While you’re there, please don’t…
Point with your index finger; instead gesture with your right-hand palm up.
Before you go, read …
- A Dragon Apparent: Travels in Cambodia, Laos & Vietnam by Norman Lewis – the British travel writer’s memoir includes a meeting with the King of Cambodia.
- When Broken Glass Floats by Chanrithy Him – a mesmerising account of the Khmer Rouge genocide written by a child survivor of the period.
- The Gate by Francois Bizot – an account of the fall of Phnom Penh and the early days of the Pol Pot era.
Before you go, watch …
- The Killing Fields – depicting the Khmer Rouge and Pol Pot’s regime in the 1970s, which resulted in mass genocide, as seen through a local and US journalist’s eyes.
- Who Am I? – by Pan Phuong Bopha, one of Cambodia’s first working female writer-directors.
- First They Killed My Father – Angeline Jolie-directed movie based on a memoir by Loung Ung and filmed entirely in Cambodia
They said it
“The humble people of Cambodia are the most wonderful in the world. Their misfortune is that they always have terrible leaders who make them suffer.” – Prince Sihanouk
“Don’t take the straight path or the winding path. Take the path your ancestors have taken.” – Khmer proverb
Do I need a visa?
All visitors to Cambodia require a visa except passport holders of Laos, Malaysia, Philippines, Singapore, Vietnam, Thailand, Indonesia, Brunei and Myanmar. Other passport holders can apply for an e-visa at evisa.gov.kh. You can get also a visa on arrival at most ports of entry at a cost of US$30 (bring two passport photos).

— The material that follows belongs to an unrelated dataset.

DFT results

Within r²SCAN, Zr2CuIn (P4/mmm) is found to have a B0 of 111 GPa. Ba3(BO3)2 (barium orthoborate) (Pnnm) was studied in r²SCAN, where its Ba 5p electron count per atom (filled states) equals 5.9, its centre of gravity of the occupied Ba 5p states with respect to the top of the valence band equals -11.00 eV, its B 2p electron count per atom (filled states) equals 1.1, its centre of gravity of the occupied B 2p states with respect to the top of the valence band equals -3.86 eV, its O 2p electron count per atom (filled states) equals 5.2 and its centre of gravity of the occupied O 2p states with respect to the top of the valence band equals -2.31 eV. BaSr5Zn6 (Cmmm) was studied in r²SCAN, where its calculated bandgap equals 0.0 eV. Within r²SCAN, SrCuAl3 (I4mm) is found to have an EFG Vzz (Sr) of 3.12 ×10²¹ V/m², a ηQ(Sr) of 0.00, an unsigned quadrupole coupling constant (QCC) of Sr of 23.0 MHz, a max. NQR freq. (Sr) of 3.83 MHz, an EFG Vzz (Cu) of -0.73 ×10²¹ V/m² and a ηQ(Cu) of 0.00. Within r²SCAN, BaRhSn (C2/m) is found to have a bulk resistivity times mean free path along the axis where the product is largest of 77.3 ×10⁻¹⁶ Ω m². LaRu2CP (Cmcm) was studied in r²SCAN, where its mean atomic volume equals 16 Å³ per atom. Within r²SCAN, MnPd4Cu2Te (R-3m) is found to have an unsigned quadrupole coupling constant (QCC) of Cu of 5.85 MHz and a max. NQR freq. (Cu) of 2.92 MHz. Within r²SCAN+U, NaCuZr2F11 (P-1) is found to have an unsigned quadrupole coupling constant (QCC) of Cu of 135 MHz, a max. NQR freq. (Cu) of 68.6 MHz, an EFG Vzz (Zr) of 6.52 ×10²¹ V/m², a ηQ(Zr) of 0.46, an unsigned quadrupole coupling constant (QCC) of Zr of 27.7 MHz and a max. NQR freq. (Zr) of 8.02 MHz. La2NH3 (C2/m) was studied in r²SCAN, where its electron DOS effective mass equals 1.8 m_e, its 300 K effective density of conduction-band states NC equals 6e+19 cm⁻³, its splitting between the lowest and second-lowest conduction bands equals 0.94 eV, its mh* equals 2.7 m_e, its density of states effective mass of holes equals 5.3 m_e and its VB effective density of states at 300 K equals 3.1e+20 cm⁻³. Iridium-193 Mössbauer spectra of BaLaIr4Ge4 (P4/mmm) was studied in r²SCAN, where its Ir isomer shift δ (vs. Ir metal) equals -0.65 mm/s. Within r²SCAN, YbMn4Al8 (I4/mmm) is found to have a DOS at the Fermi level of 0.56 per eV per atom. Sc2FeCu (P4/mmm) was studied in r²SCAN, where its ε1 at 633 nm equals -1.7 and its imaginary part of the relative permittivity at 633 nm equals 11. Within r²SCAN, Sr(PF6)Cl (R3m) is found to have a band gap Eg neglecting spin-orbit coupling (r2SCAN) of 6.13 eV. Within r²SCAN+U shifted to the HSE06 gap, double perovskite Sm2NiMnO6 is found to have a n(0) of 2.32, an optical dielectric constant of 5.39, a refractive index at a wavelength of 589 nm of 2.45, a long-wavelength birefringence of 0.034, a refractive-index anisotropy at 589 nm of 0.043 and an Abbe number of 11. Y2RuGe (Amm2) was studied in HSE06, where its calculated bandgap equals 0.0 eV. FeCo6Ge (P-6m2) was studied in r²SCAN, where its lightness (L*) equals 84, its CIELAB red-green coordinate a* equals -1, its colour coordinate b* equals -1 and its colour coordinate C* (CIELAB) equals 1. Within r²SCAN+rVV10, KZn2Br5 (P21/m) is found to have a hole effective mass along the b axis of 2.3 m_e, an effective mass of holes at 9° to the ab-plane normal of 2.6 m_e and a hole band mass in a direction inclined at 9° to [100] of 10 m_e. Within r²SCAN+U, BaSrCeCrO6 (P1) is found to have a Ba 5p electron count per atom (filled states) of 5.9, a centre of gravity of the occupied Ba 5p states with respect to the top of the valence band of -10.84 eV, a Ce 5d electron count per atom (filled states) of 1.6, a centre of gravity of the occupied Ce 5d states with respect to the top of the valence band of -3.01 eV, a Ce 4f electron count per atom (filled states) of 0.9 and a centre of gravity of the occupied Ce 4f states with respect to the top of the valence band of -1.65 eV. Ca6Ag2Ga (Fmmm) was studied in r²SCAN, where its absorption cross section per particle volume (C_abs/V) for a small sphere immersed in water, 400 to 700 nm equals 57 μm²/μm³ and its absorption cross section per particle volume (C_abs/V) for a small sphere immersed in water, 700 to 1350 nm equals 5.3 μm²/μm³. Within r²SCAN, MgMnPd14 (P4/mmm) is found to have a Mn 3d contribution to N(EF) in states per eV per Mn atom of 0.097 and a Pd 4d contribution to N(EF) in states per eV per Pd atom of 1.06. ZnGa6Sn (P-1) was studied in r²SCAN, where its Sn 5s electron count per atom (filled states) equals 1.4, its band center ε_5s − EF of occupied Sn states equals -6.66 eV, its Sn 5p electron count per atom (filled states) equals 2.3 and its band center ε_5p − EF of occupied Sn states equals -3.52 eV. PdCuAg (Cmcm) was studied in r²SCAN, where its Pd 4d contribution to N(EF) in states per eV per Pd atom equals 0.24, its Cu 3d contribution to N(EF) in states per eV per Cu atom equals 0.12 and its Ag 4d contribution to N(EF) in states per eV per Ag atom equals 0.043. Within r²SCAN+rVV10, RhSnS4 (C2/m) is found to have a bulk resistivity times mean free path along the axis where the product is largest of 56.3 ×10⁻¹⁶ Ω m². C4H12CuN2O6 (C2/c) was studied in r²SCAN+rVV10, where its NN H–O separation equals 0.99 Å, its NN N–H separation equals 1.02 Å, its NN H–C separation equals 1.09 Å, its NN C–O separation equals 1.26 Å and its NN N–Cu separation equals 1.97 Å. Cs3NaU3S8 (R-3m) was studied in r²SCAN+rVV10, where its E_f equals -1.7 eV atom⁻¹. Within r²SCAN, Zr6Ir7Al16 (Fm-3m) is found to have a net magnetization of 0.0 μB/atom. FeRu2(CO)6Cl6·8H2O (P-1) was studied in HSE06, where its largest sphere-integrated Fe moment magnitude equals 3.52 μ_B. Within r²SCAN, MoCoB3 (Cmcm) is found to have a shortest B–B distance of 1.77 Å, a NN Co–B separation of 1.99 Å and a NN Mo–B separation of 2.33 Å. BaCdBiF (P4/nmm) was studied in r²SCAN+rVV10, where its E_f equals -2.0 eV atom⁻¹. Rb2PtAuO4 (Amm2) was studied in r²SCAN, where its mean atoms-in-molecules (AIM) charge on Rb equals 0.87 e, its mean atoms-in-molecules (AIM) charge on Pt equals 1.03 e, its mean atoms-in-molecules (AIM) charge on Au equals 1.09 e and its mean atoms-in-molecules (AIM) charge on O equals -0.97 e. Within r²SCAN, TlSb(SO4)2 (P-3) is found to have a calculated smallest direct gap of 4.43 eV and a calculated band gap including spin-orbit coupling of 4.11 eV. Within r²SCAN+rVV10, C13H16N2O2S (P-1) is found to have a NN H–N separation of 1.02 Å, a NN C–H separation of 1.08 Å, a NN C–O separation of 1.23 Å, a NN C–N separation of 1.35 Å, a shortest C–C distance of 1.38 Å and a NN C–S separation of 1.67 Å.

How long will it take me to get there?
It’s two hours to Phnom Penh from Singapore. Cambodia is seven hours ahead of GMT and one hour behind Singapore.
What’s the money situation?
Cambodian currency is the Cambodian riel (KHR). US dollars are widely used in Cambodia, though it’s useful to have some Cambodian currency for small purchases. Small change is also returned in riel. ATM withdrawals using Visa or MasterCard are available in the major cities. Credit cards are accepted in many upmarket hotels, boutiques and restaurants.
When’s the best time to visit?
You can visit Cambodia any time of the year; the average temperature is around 27 to 28 degrees Celsius.
Cambodia has four seasons:
- November to February, cool and dry
- March to May, hot and dry
- June to August, hot and wet
- September to October, cool and wet
What’s the lingo?
The official language of Cambodia is Khmer. English and French are also spoken. Here are some phrases to get you started:
- Hello: Suosdei / Choum reap sor (formal)
- What is your name? Naek chmuah ey?
- My name is __: Knyom chmuah __
- How much? Nih th’lay pohnmaan?
- Thank you: Aw kohn
- Yes: Baht (for males) / Jaah (for females)
- I don’t understand: Khnom men yol teh
Last but not least
Is there anything I should know about meeting the locals?
For a formal greeting, place your hands together close to your chest and face; dip your head at the same time in a slight bow.
What’s a must-try dish?
Fish amok, a fish mousse with fresh coconut milk, and kroeung, a type of Khmer curry paste. Try the fried insects too, if you dare – grasshoppers, bamboo worms and more.
What should I buy as a souvenir?
Khmer silk, woven mats, candles and soaps, rice paper and Mekong quilts.